Agustín Fernández
Fuego
(1987)
The title of this work refers to an utterly unromantic kind of fire: the fire that, on 2 July 1986, burned two Chilean students outside Santiago. It was a man-made fire, resulting from soldiers pouring kerosene and deliberately setting the youngsters alight. This was, it seems, some kind of exemplary punishment Pinochet’s people had wanted to impart; for this purpose, they picked their two victims apparently at random from a dispersing crowd during a national strike.
Fire had been a pervasive element of Chilean life during this period. The presidential palace had burned as Pinochet came to power, civil rights campaigner Sebastián Acevedo had burned himself alive in protest at Pinochet’s atrocities, and candles had been lit in the streets at night to commemorate the dead in the mid-1980s.
In 1987 this piece was a protest too, as well as a threnody for the dead and a eulogy for the courage of those Chileans who, in the face of real danger, revolted on. But also, I confess, Fuego is an expression of fascination, of hipnosis at this strange recurrence of fire.

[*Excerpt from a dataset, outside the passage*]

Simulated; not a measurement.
{"formula": "K2ReCl5F", "space_group": "I4mm", "property": "orbital make-up of the electronic states", "method": {"name": "r²SCAN+rVV10, with Löwdin's projections of the states", "program": "our DFT code", "known_error": "In our tests on 61 crystals, our DFT code and VASP agreed within 0.05 eV on a centre and 1 point on a share nine times in ten, but another choice of orbitals often changes a share by 10 to 60% of itself, and typically moves a centre by 0.1 eV, or by 0.3 for an early metal's d and 0.7 for a metal's p."}, "notes": ["Our DFT code projects the states on free atoms' orbitals, made orthogonal by Löwdin's method, and our own script averages over energy, so counts and shares are approximate.", "A shell's centre is the mean energy of the middle 80% of its filled states, over all its element's atoms, and its marks are the means around their 10% and 90% points. Its count includes its share of the bonds, so a formally empty shell has one too.", "What a shell has below the lowest energy that is counted, as in the 2s bands of N, O and F, is left out, so its count can be short.", "Energies are from the valence-band top, and states are counted down to −12 eV, or −17 for K 3p. A shell may have gaps between its marks, so its centre is a mean and needn't be a level. Weight in a distant band can pull a mark far out, and the centre too.", "The shares of the highest filled and the lowest empty state are means over any states that are degenerate with them. Those within 0.3 eV can differ, since a flatter band nearby can outweigh that state.", "The rest of the states lies in shells that aren't named, such as most elements' outer s, or in no orbital, as between the atoms. Most metals' empty p shells aren't projected on, so their neighbours' counts and shares take in part of that weight.", "These states are calculated without spin–orbit coupling, which would split Re 5d.", "The remaining notes are on the crystal's structure and ground state.", "Without a U, the gap in r²SCAN+rVV10 of a compound with moments on an open d shell can be several times too narrow.", "The magnetic orders were compared without spin–orbit coupling, which is strong on Re, and can change which is lowest.", "r²SCAN+rVV10 can choose the wrong magnetic order, or give one to a crystal that really has none."], "values": {"filled_shells": {"K 3p": {"electrons_per_atom": 6.0, "centre_eV": -13.0, "lower_mark_eV": -13.0, "upper_mark_eV": -13.0}, "Re 5d": {"electrons_per_atom": 4.8, "centre_eV": -3.3, "lower_mark_eV": -5.5, "upper_mark_eV": -0.2}, "Cl 3p": {"electrons_per_atom": 5.5, "centre_eV": -3.15, "lower_mark_eV": -5.1, "upper_mark_eV": -1.8}, "F 2p": {"electrons_per_atom": 5.6, "centre_eV": -4.54, "lower_mark_eV": -6.0, "upper_mark_eV": -2.6}}, "shares_within_0.3_eV_of_the_valence_band_top_percent": {"Re 5d": 59, "Cl 3p": 30, "F 2p": 9, "the rest": 2}, "shares_within_0.3_eV_of_the_conduction_band_bottom_percent": {"Re 5d": 77, "Cl 3p": 18, "F 2p": 1, "the rest": 4}, "shares_of_the_highest_filled_state_percent": {"Re 5d": 56, "Cl 3p": 34, "F 2p": 8, "the rest": 1}, "shares_of_the_lowest_empty_state_percent": {"Re 5d": 77, "Cl 3p": 18, "the rest": 5}}, "structure": {"cell": {"a": 6.869, "c": 9.364}, "sites": [["K", "4b", 0, 0.5, 0], ["Re", "2a", 0, 0, 0.2496], ["Cl", "2a", 0, 0, -0.0002], ["Cl", "8c", 0.2429, 0.2429, 0.251], ["F", "2a", 0, 0, 0.4581]], "relaxed_in": "r²SCAN+rVV10", "starting_structure": "a calculated one from the Alexandria database"}, "ground_state": {"method": "r²SCAN+rVV10", "program": "our DFT code", "energy_above_hull_meV_per_atom": 25, "magnetic_order": "antiferromagnetic"}, "notes_on_the_results": {"notes": ["The highest energy at which K 3p holds most of the states is −12.91 eV, and the next band begins 6.65 eV above that."]}, "run_times": {"this_property": ["Our DFT code, r²SCAN+rVV10 single point with density of states (18 atoms, 48 k-points, 486-point k-mesh for the density of states, spin-polarised): 38 s on 16 vCPUs (AMD EPYC)."]}}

The changing guises of fire in different situations suggested the structure: a theme and seven variations.
Fuego was commissioned by the Orchestra of the Metropolitan Cathedral of Christ the King, Liverpool, and it was first performed by them under James Wishart, at the Cathedral, on 23 May 1987. It is dedicated to the two victims, Rodrigo Rojas de Negri and Carmen Gloria Quintana.